Five months after his abrupt breakup with Phil Anschutz and professional exile to Toronto, former Anschutz Entertainment Group chief Tim Leiweke talked with Giselle Fernandez for her Big Shots video series at the Los Angeles Magazine website. You have to remember, while Anschutz is the most powerful LA billionaire no one really knows, Leiweke wielded the public power. He could get anybody to take his call in LA business or politics (and probably gave orders to some of them), he ran Staples Center and LA Live, he was the impetus behind the push for an NFL stadium next to the arena, and for good measure he was the number one fan when his Los Angeles Kings won the Stanley Cup for the first time. More than a few expected he might run for mayor someday.
Then he was gone, abruptly, last March. Anschutz himself announced that AEG was no longer on the market and that his right-hand for the entire 20 years the company was a player in Los Angeles was leaving. Leiweke soon surfaced in Toronto as the head of the company that operates the Maple Leafs hockey team. In his conversation with Fernandez, he sounds like a guy who intends to come back and show LA that he's still a player.
Watch the interview at the Los Angeles site. Here are some highlights:
Well I didn’t get a chance to properly say goodbye either so this is my chance to thank everyone for what has been a pretty amazing 20-year run here. So it’s not a permanent goodbye. Los Angeles is a place that I think all of those that leave always aspire to come back and be a part of....

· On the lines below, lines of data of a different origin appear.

| Se45 | 2.32 | −1.86 −1.06 0.90 | 0.26 |
| Se38 | 3.40 | 1.93 1.89 −2.05 | 0.12 |
| Se50 | 3.41 | −1.96 1.89 −2.06 | 0.12 |
| Zn20 | 3.50 | 1.95 2.90 0.16 | 0.08 |
| Zn35 | 3.50 | −1.97 2.89 0.15 | 0.08 |
| Cl13 | 3.75 | −0.01 −1.43 −3.47 | 0.16 |
| Zn30 | 3.91 | 1.87 −3.43 0.20 | 0.17 |
| Zn25 | 3.92 | −1.90 −3.42 0.20 | 0.17 |
| Sb54 | 3.95 | 3.90 0.20 −0.64 | 0.38 |
| Sb56 | 3.96 | −3.90 0.20 −0.63 | 0.38 |
| Zn19 | 4.30 | −0.01 2.56 −3.46 | 0.13 |

These pairs are much closer than any of their kind in the perfect crystal: Se–S at 2.25 Å, S–Se at 2.30 Å and S–Se at 2.32 Å.

VASP's levels round the last filled one were these, in eV.

```
 k-point     1 :       0.2300    0.2700    0.5000
  band No.  band energies     occupation
    226       0.3710      2.00000
    227       0.4794      2.00000
    228       0.5550      2.00000
    229       0.6013      2.00000
    230       0.7413      2.00000
    231       0.8429      2.00000
    232       1.0961      0.00000
    233       2.3526      0.00000
    234       2.9266      0.00000
    235       3.2785      0.00000
    236       3.5504      0.00000
    237       3.6997      0.00000
```

The mean potential at the atoms differs from the perfect cell's so that +0.184 eV is added to each, and the perfect cell's highest filled level, 1.482 eV, is taken away. The shares are from VASP's projections on the atoms.

| Band | Level (eV) | Filling | Atoms spanned | Largest shares |
|---|---|---|---|---|
| 231 | −0.46 | 1.00 | 20.8 | Se53 8%, Se41 8%, Se50 7% |
| 232 | −0.20 | 0.00 | 16.6 | Se41 11%, Se53 11%, Sb55 8% |
| 233 | 1.05 | 0.00 | 5.4 | S2 30%, Se45 23%, Se49 18% |
| 234 | 1.63 | 0.00 | 4.5 | S2 37%, Se49 23%, Se45 19% |
| 235 | 1.98 | 0.00 | 3.4 | Se39 43%, S2 32%, Se49 4% |
| 236 | 2.25 | 0.00 | 8.7 | Sb54 21%, Sb56 17%, Se49 12% |
| 237 | 2.40 | 0.00 | 8.9 | Sb56 22%, Sb54 18%, Se45 11% |

The orbital that holds the hole, or part of it, spans 16.6 atoms and lies near the valence band's edge, so the hole has gone to the band. From this start the defect doesn't localise that carrier, so this isn't counted as a charge state of its own. The carrier is taken as free, which leaves out any weaker binding.

##### Charge +2

VASP printed this energy after each step of the relaxation, in eV, and then these last iterations.

```
   1 F= -.63276984E+03 E0= -.63276984E+03  d E =-.497959E-09  mag=     1.0043
   1 F= -.63390983E+03 E0= -.63390983E+03  d E =-.633910E+03  mag=     1.0000
   2 F= -.63404712E+03 E0= -.63404712E+03  d E =-.634047E+03  mag=     1.0000
   3 F= -.63419466E+03 E0= -.63419466E+03  d E =-.634195E+03  mag=     1.0000
   4 F= -.63422177E+03 E0= -.63422177E+03  d E =-.634222E+03  mag=     1.0000
   5 F= -.63424792E+03 E0= -.63424792E+03  d E =-.634248E+03  mag=     1.0000
   6 F= -.63425240E+03 E0= -.63425240E+03  d E =-.634252E+03  mag=     1.0000
   7 F= -.63425674E+03 E0= -.63425674E+03  d E =-.634257E+03  mag=     1.0000
   8 F= -.63425868E+03 E0= -.63425868E+03  d E =-.634259E+03  mag=     1.0000
   9 F= -.63425980E+03 E0= -.63425980E+03  d E =-.634260E+03  mag=     1.0000
   1 F= -.63425990E+03 E0= -.63425990E+03  d E =-.807989E-13  mag=     1.0000

       N       E                     dE             d eps       ncg     rms          rms(c)
DAV:   1    -0.634290244899E+03   -0.63429E+03   -0.12760E+00   992   0.295E+00    0.193E+00
DAV:   2    -0.634268204841E+03    0.22040E-01   -0.11184E-01   992   0.171E+00    0.591E-01
DAV:   3    -0.634259769970E+03    0.84349E-02   -0.38475E-02  1020   0.455E-01    0.236E-01
DAV:   4    -0.634259828426E+03   -0.58457E-04   -0.12191E-02  1472   0.425E-01    0.176E-01
DAV:   5    -0.634259941623E+03   -0.11320E-03   -0.19529E-03  1136   0.158E-01    0.141E-01
DAV:   6    -0.634259898060E+03    0.43563E-04   -0.93627E-05   512   0.104E-01
   1 F= -.63425990E+03 E0= -.63425990E+03  d E =-.807989E-13  mag=     1.0000

  free  energy   TOTEN  =      -634.25989806 eV
  energy  without entropy=     -634.25989806  energy(sigma->0) =     -634.25989806
```

It started from the perfect crystal's positions, slightly shaken. In 11 steps F fell by 1.49 eV, E0 ended at −634.2599 eV, and the largest force ended at 0.022 eV/Å. The cell's moment is 1.00 μB. The relaxation and the second sampling of k took 18 min of wall time on 16 CPU cores.

Its atoms are S 1 to 5, Cl 6 to 17, Zn 18 to 37, Se 38 to 53 and Sb 54 to 56. These are the relaxed atoms nearest to the defect, and any others that moved far or hold much spin, with the moments that VASP found in their spheres.

| Atom | From the defect (Å) | Offset x, y, z (Å) | Moved (Å) | Moment (μB) |
|---|---|---|---|---|
| S2 (the defect's) | 0.00 | 0.00 0.00 0.00 | 0.47 | 0.00 |
| Se39 | 2.25 | −0.01 1.84 1.29 | 0.05 | 0.00 |
| Se49 | 2.29 | 1.82 −1.06 0.90 | 0.24 | 0.04 |
| Se45 | 2.31 | −1.84 −1.06 0.90 | 0.23 | 0.04 |
| Se38 | 3.45 | 1.93 1.92 −2.12 | 0.09 | 0.05 |
| Se50 | 3.46 | −1.95 1.92 −2.13 | 0.09 | 0.05 |
| Zn20 | 3.51 | 1.95 2.92 0.08 | 0.09 | 0.00 |
| Zn35 | 3.52 | −1.98 2.92 0.07 | 0.10 | 0.00 |
| Cl13 | 3.79 | −0.01 −1.42 −3.52 | 0.15 | 0.00 |
| Zn30 | 3.90 | 1.87 −3.42 0.16 | 0.15 | 0.00 |
| Zn25 | 3.91 | −1.90 −3.42 0.16 | 0.14 | 0.00 |
| Sb56 | 3.97 | −3.91 0.18 −0.65 | 0.33 | 0.02 |
| Sb54 | 3.97 | 3.91 0.18 −0.66 | 0.34 | 0.02 |
| Zn19 | 4.33 | 0.00 2.60 −3.47 | 0.12 | 0.01 |
| Se41 | 5.65 | 1.96 5.24 0.79 | 0.19 | 0.10 |

These pairs are much closer than any of their kind in the perfect crystal: Se–S at 2.25 Å, S–Se at 2.29 Å and S–Se at 2.31 Å.

|  | Finer mesh | Coarser mesh | Gap raised by its error bar | ± | With no shift |
| --- | --- | --- | --- | --- | --- |
| Mean electronic permittivity after the shift | 5.833 | 5.912 | 5.500 | 0.343 | 6.900 |
| Least principal permittivity | 5.638 | 5.669 | 5.326 | 0.314 | 6.633 |
| Greatest principal permittivity | 6.027 | 6.177 | 5.674 | 0.383 | 7.164 |
| Mean index at 1064 nm | 2.4775 | 2.4977 | 2.3907 | 0.0891 | – |
| Birefringence at 1064 nm without local fields | 0.0884 | 0.1188 | 0.0798 | 0.0316 | – |
| Energy at which absorption first reaches 1 per µm (eV) | 2.072 | 1.859 | 2.456 | 0.439 | 1.243 |
| Absorption 0.5 eV above the least direct gap (1/µm) | 1.01 | 1.27 | 1.22 | 0.34 | 0.53 |
| Absorption 1 eV above the least direct gap (1/µm) | 5.80 | 6.86 | 6.80 | 1.46 | 3.57 |
| Ideal solar efficiency of a 500 nm film (%) | 17.53 | 20.46 | 12.46 | 5.85 | 13.06 |
| Ideal solar efficiency of a 2 µm film (%) | 23.28 | 26.29 | 17.01 | 6.96 | 16.20 |
| Solar limit of a perfect absorber with the same gap (%) | 31.03 | 31.03 | 23.07 | 7.96 | 20.17 |
| Reflectance at 589 nm (%) | 21.23 | 21.26 | 18.89 | 2.34 | 25.90 |

The error bar of HSE06's gaps is the 0.4161 eV between its two meshes, and covers the mesh alone.

#### Limits

The shift rests on HSE06. Another hybrid can give another gap, which the error bars don't cover.

The exciton's radius is too small for the hydrogen model, so its binding is only a rough size.

Local fields differ between the axes, so they can change the birefringence by far more than its error bar here. A self-consistent response to a field includes them, and this spectrum doesn't.

Gaussians at a few k-points give the absorption just above the edge as separate bumps, and what they spill under the least direct gap is cut from ε₂ but kept in ε₁. So the onset and any thin film's efficiency are rough.

Further known sources of error: the PAW files or their frozen cores.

He won't offer any criticism of Anschutz, who he says he sees now only at board meetings.
I always understood it was his company and his money. And he always understood that in order to grow a company you needed a CEO that was out front and public....We had to be aggressive. And it was a role he never wanted to play. He’s a very quiet, private man and I respected that about him. And he respected the fact that in LA if you are quiet, you probably die.
He talks more about that, and answers Fernandez's question about any regrets:
Well, not getting in the NFL. You know a lot of people put their necks on the line for that vision. Whether it be Governor Brown or Mayor Villragosa at the time or Councilperson Perry or Maria Elena Durazo from a union standpoint. Community activists. We had pretty much consensus. And as we all know in LA, that never happens. And so to get that many people to buy into the vision....to get that close to trying to finalize it....
I still think it has a moment in time. And I think again, Phil is uniquely poised to finish it off if he can. So, I hope he does.
Leiweke says he'll be watching to see if Mayor Eric Garcetti grows into the job as a leader.
I think Eric has that kind of potential. Do I think Eric has that leadership today? I think Eric is going to have to find the balance between sticking his neck out there occasionally, making tough decisions, and supporting things that are going to have to create jobs. Even if not everyone’s on the same page. The airport’s a great example. They’ve gotta fix the airport....
I know there’s a lot of people in and around that neighborhood that voiced their opinion about the runway and improvements. I’m pretty sure they knew they were moving next to the airport. And so, it shouldn’t be a shock to them that planes are going to land there. And the industry is making bigger planes. And those planes are going to land in San Francisco and Seattle, and Colorado and Denver and New York.